_Work order A_: According to the text on the Brooklyn Public Library Central Library renovation, in what year was the library's historic art deco building built?
_Work order B_: In the text on the Brooklyn Public Library Central Library renovation, Landon Brown describes a deep process of discovery. List every topic that this process covered.

_Source text_:
Brooklyn Public Library Central Branch Renovation – The project brief for the Brooklyn Public Library Central Library master plan started with the goals of restoring the historic 1941 art deco building while expanding the range of public service offerings made available to its diverse community of users. Toshiko Mori Architect worked with library staff and other stakeholders to craft a comprehensive, long-term, and strategic vision that could creatively expand the definition of the library in the 21st century. Beyond a repository for information and media, we saw an opportunity to introduce new library programs and services that would engage the library and its patrons in a dialogue about civic engagement with contemporary life in Brooklyn and New York City.
Architizer chatted with Landon Brown, Studio Director and Project Manager at Toshiko Mori Architect, to learn more about this project.
Architizer: What inspired the initial concept for your design?
Landon Brown: Shared community resources have taken on new urgency in the 21st century. At the Brooklyn Public Central Library we developed a series of intensive, collaborative, and wide ranging workshops designed to function as a platform for staff, administrators, and our design team for defining what such community resources might be in the context of a 21st century public library. Group participation and shared inspiration were co-conspirators in a deep process of discovery about programming goals, architectural interventions, and new service models that could be introduced over the course of the coming years and decades.
What do you believe is the most unique or ‘standout’ component of the project?

_Available data_:
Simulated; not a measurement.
{"formula": "PtSe2O5", "space_group": "C2/c", "property": "lattice thermal conductivity", "of": {"temperature_K": 300}, "method": {"name": "the phonons' Boltzmann equation with three-phonon, four-phonon and isotope scattering, and wave-like tunnelling between branches, on forces from r²SCAN+rVV10", "program": "The DFT code, phono3py 4.13 and FourPhonon 1.3, with our own scripts for the force constants", "known_error": "In our test of r²SCAN+rVV10 near 300 K on 14 crystals of layers or chains, and none of molecules, it was typically a factor of 1.4 from the measured value, and mostly too high."}, "notes": ["The crystal is taken as perfectly ordered, and any mixing of its elements on one kind of site, as in a solid solution, would usually lower the conductivity, and greatly if their masses differ widely.", "The conductivity is a mean over directions, for the perfect lattice as it is at 0 K, whether or not that survives to this temperature.", "The force constants were fitted to the forces in 86 randomly displaced supercells, with Born charges found by perturbation theory with r²SCAN.", "Across weak bonds the value is the least sure: in three layered crystals, other random supercells moved it by 11 to 24%, and the ratio of the best direction to the worst by up to 37%.", "The strongest bonds set the cubic forces' share, which says little of a loosely held atom.", "The carriers' medians are weighted by the heat that each mode carries, and that of the free path needn't be the product of the other two. These medians follow whichever modes still carry the heat, so more scattering can raise them.", "The carriers' speed along a direction is only its part that way, and the figures that name no direction are of the mean.", "Branches are counted from the lowest at each wavevector.", "The phonons' mesh has 378 wavevectors, and a listed mode's share of the heat is that of all its equivalent wavevectors together. The modes nearest Γ also stand for the longer waves that the mesh misses, so their shares, and those of the lowest frequencies, depend on the mesh.", "Tunnelling between branches is in the conductivity, and is left out of the shares of the heat and of the medians.", "Wavevectors q are in the reciprocal axes of the conventional cell.", "The values leave out spin–orbit coupling.", "The remaining notes are on the crystal's structure and ground state.", "In our tests on compounds of Rh, Ir, Pd, Pt or Au with oxygen or a halogen, the gap in r²SCAN+rVV10 was typically 30 to 50% narrower than HSE06's, which may itself be too wide."], "structure": {"cell": {"a": 12.018, "b": 5.822, "c": 6.81, "beta": 104.12}, "sites": [["Pt", "4a", 0, 0, 0], ["Se", "8f", 0.1394, 0.3964, 0.308], ["O", "4e", 0, 0.5265, 0.25], ["O", "8f", 0.1289, 0.2248, 0.1043], ["O", "8f", 0.1285, 0.2261, 0.5057]], "relaxed_in": "r²SCAN+rVV10", "starting_structure": "a guess, made by putting other elements into another crystal's structure, and relaxing or resizing it with learned potentials"}, "values": {"conductivity_W_per_m_K": 3.6, "conductivity_by_axis_W_per_m_K": {"a": 2.4, "b": 3.5, "c": 5.2}, "principal_conductivities_W_per_m_K": [2.2, 3.5, 5.2], "isotopically_pure_conductivity_W_per_m_K": 3.6, "conductivity_in_100_nm_grains_W_per_m_K": 2.7, "conductivity_by_axis_within_one_100_nm_grain_W_per_m_K": {"a": 1.6, "b": 2.5, "c": 4.2}, "frequency_below_which_heat_is_carried_in_100_nm_grains_cm-1": {"50%": 46, "90%": 186}, "percent_of_heat_by_the_lowest_three_branches_in_100_nm_grains": 63, "lattice_thermal_diffusivity_mm2_per_s": 1.7, "isochoric_heat_capacity_MJ_per_m3_K": 2.16, "heat_carriers": {"median_free_path_nm": 25, "median_speed_km_per_s": 1.8, "median_lifetime_ps": 14, "percent_of_heat_capacity_that_carries_half_the_heat": 1.8}, "heat_carriers_along_the_best_direction": {"median_speed_km_per_s": 1.5, "median_lifetime_ps": 10, "percent_of_heat_capacity_that_carries_half_the_heat": 2.4}, "heat_carriers_along_the_worst_direction": {"median_speed_km_per_s": 1.4, "median_lifetime_ps": 24, "percent_of_heat_capacity_that_carries_half_the_heat": 0.31}, "frequency_below_which_heat_is_carried_cm-1": {"50%": 38, "90%": 153}, "percent_of_heat_by_frequency_cm-1": {"0 to 50": 65, "50 to 100": 17, "100 to 150": 8, "150 to 200": 4, "200 to 250": 1, "250 to 300": 1, "over 300": 4}, "percent_of_heat_by_branch": {"1": 25, "2": 27, "3": 20, "4": 3, "5": 2, "6": 2, "7 to 48": 21}, "modes_that_carry_the_most_heat": [{"branch": 3, "at": "q = (1/3, 0, 0)", "equivalent_wavevectors": 2, "frequency_cm-1": 29, "speed_km_per_s": 2.8, "lifetime_ps": 40, "percent_of_heat": 1.9}, {"branch": 2, "at": "q = (0, 1/9, 0)", "equivalent_wavevectors": 2, "frequency_cm-1": 14, "speed_km_per_s": 2.1, "lifetime_ps": 96, "percent_of_heat": 1.7}, {"branch": 1, "at": "q = (1/3, 1/9, 0)", "equivalent_wavevectors": 4, "frequency_cm-1": 17, "speed_km_per_s": 2.0, "lifetime_ps": 45, "percent_of_heat": 1.6}, {"branch": 2, "at": "q = (0, 1/9, 1/7)", "equivalent_wavevectors": 4, "frequency_cm-1": 16, "speed_km_per_s": 1.9, "lifetime_ps": 55, "percent_of_heat": 1.5}, {"branch": 2, "at": "q = (1/3, 1/9, −1/7)", "equivalent_wavevectors": 4, "frequency_cm-1": 25, "speed_km_per_s": 2.2, "lifetime_ps": 36, "percent_of_heat": 1.5}, {"branch": 3, "at": "q = (0, 1/9, 1/7)", "equivalent_wavevectors": 4, "frequency_cm-1": 31, "speed_km_per_s": 3.1, "lifetime_ps": 20, "percent_of_heat": 1.5}, {"branch": 3, "at": "q = (0, 0, 1/7)", "equivalent_wavevectors": 2, "frequency_cm-1": 20, "speed_km_per_s": 2.7, "lifetime_ps": 43, "percent_of_heat": 1.4}, {"branch": 3, "at": "q = (1/3, 1/9, −1/7)", "equivalent_wavevectors": 4, "frequency_cm-1": 35, "speed_km_per_s": 2.7, "lifetime_ps": 22, "percent_of_heat": 1.4}], "heat_capacity_weighted_anharmonic_linewidth_percent_of_frequency": 1.7, "cubic_forces_at_classical_thermal_displacements_percent_of_harmonic": 15, "four_phonon_percent_of_heat_carrying_phonons_scattering": 10, "tunnelling_percent_of_conductivity": 4}, "ground_state": {"method": "r²SCAN+rVV10", "program": "dft", "energy_above_hull_meV_per_atom": 68, "magnetic_order": "none"}, "notes_on_the_results": {"notes": ["The direction of the lowest principal value lies along the normal to b and c.", "The conductivity would be 13% higher without four-phonon scattering, and unchanged in the relaxation-time approximation.", "Our own correction for the longest sound waves, which phono3py's mesh samples poorly, gives 11% of the conductivity.", "The grains' walls are taken to scatter every phonon. The conductivity in grains includes 0.16 W/(m K) of tunnelling, which was calculated again with the walls' scattering added to the modes' widths. The values by axis within one grain include tunnelling.", "Tunnelling isn't calculated again for the mean values without four-phonon scattering and with one isotope of each element, but is held at 0.16 W/(m K).", "By the fitted force constants, the lowest optical mode at Γ is 69 cm⁻¹, with 72% of its kinetic energy on Pt, 15% on O and 13% on Se; and the lowest mode of the waves that double the cell, at the zone-boundary point q = (1, 0, 0), is 19 cm⁻¹, moving the atoms mostly along c, with 48% of its kinetic energy on Pt, 33% on Se and 18% on O. Under 40 cm⁻¹ the fit can be off by tens of cm⁻¹, and can hide a weak instability. A mode can be low because its atoms are heavy, so these shares needn't show which atom is held most loosely.", "A separate calculation of its harmonic spectrum, by frozen waves, found no imaginary mode at its own wavevectors."]}, "run_times": {"this_property": ["Drawing of randomly displaced supercells: 2 s on 4 vCPUs (Intel Xeon).", "r²SCAN+rVV10 single point, 90 runs: from 5 s (48 atoms, 2×2×2 k-mesh) to 62 s (48 atoms, 36 k-points) on 16 vCPUs, summing to 22 min.", "r²SCAN DFPT permittivity and Born charges with their ground state (16 atoms, 96 k-points, further k-points of its own for the field's response): 56 s on 16 vCPUs (AMD EPYC).", "phono3py and FourPhonon, phonon Boltzmann transport with three-phonon scattering and randomly sampled four-phonon processes, after a fit of force constants to given forces (16 atoms, 378 three-phonon q-points): 4.4 min on 16 vCPUs (Intel Xeon).", "Together these used 7.2 vCPU-hours."]}}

_Expected output A_: 1941

_Expected output B_: Programming goals, architectural interventions, and new service models.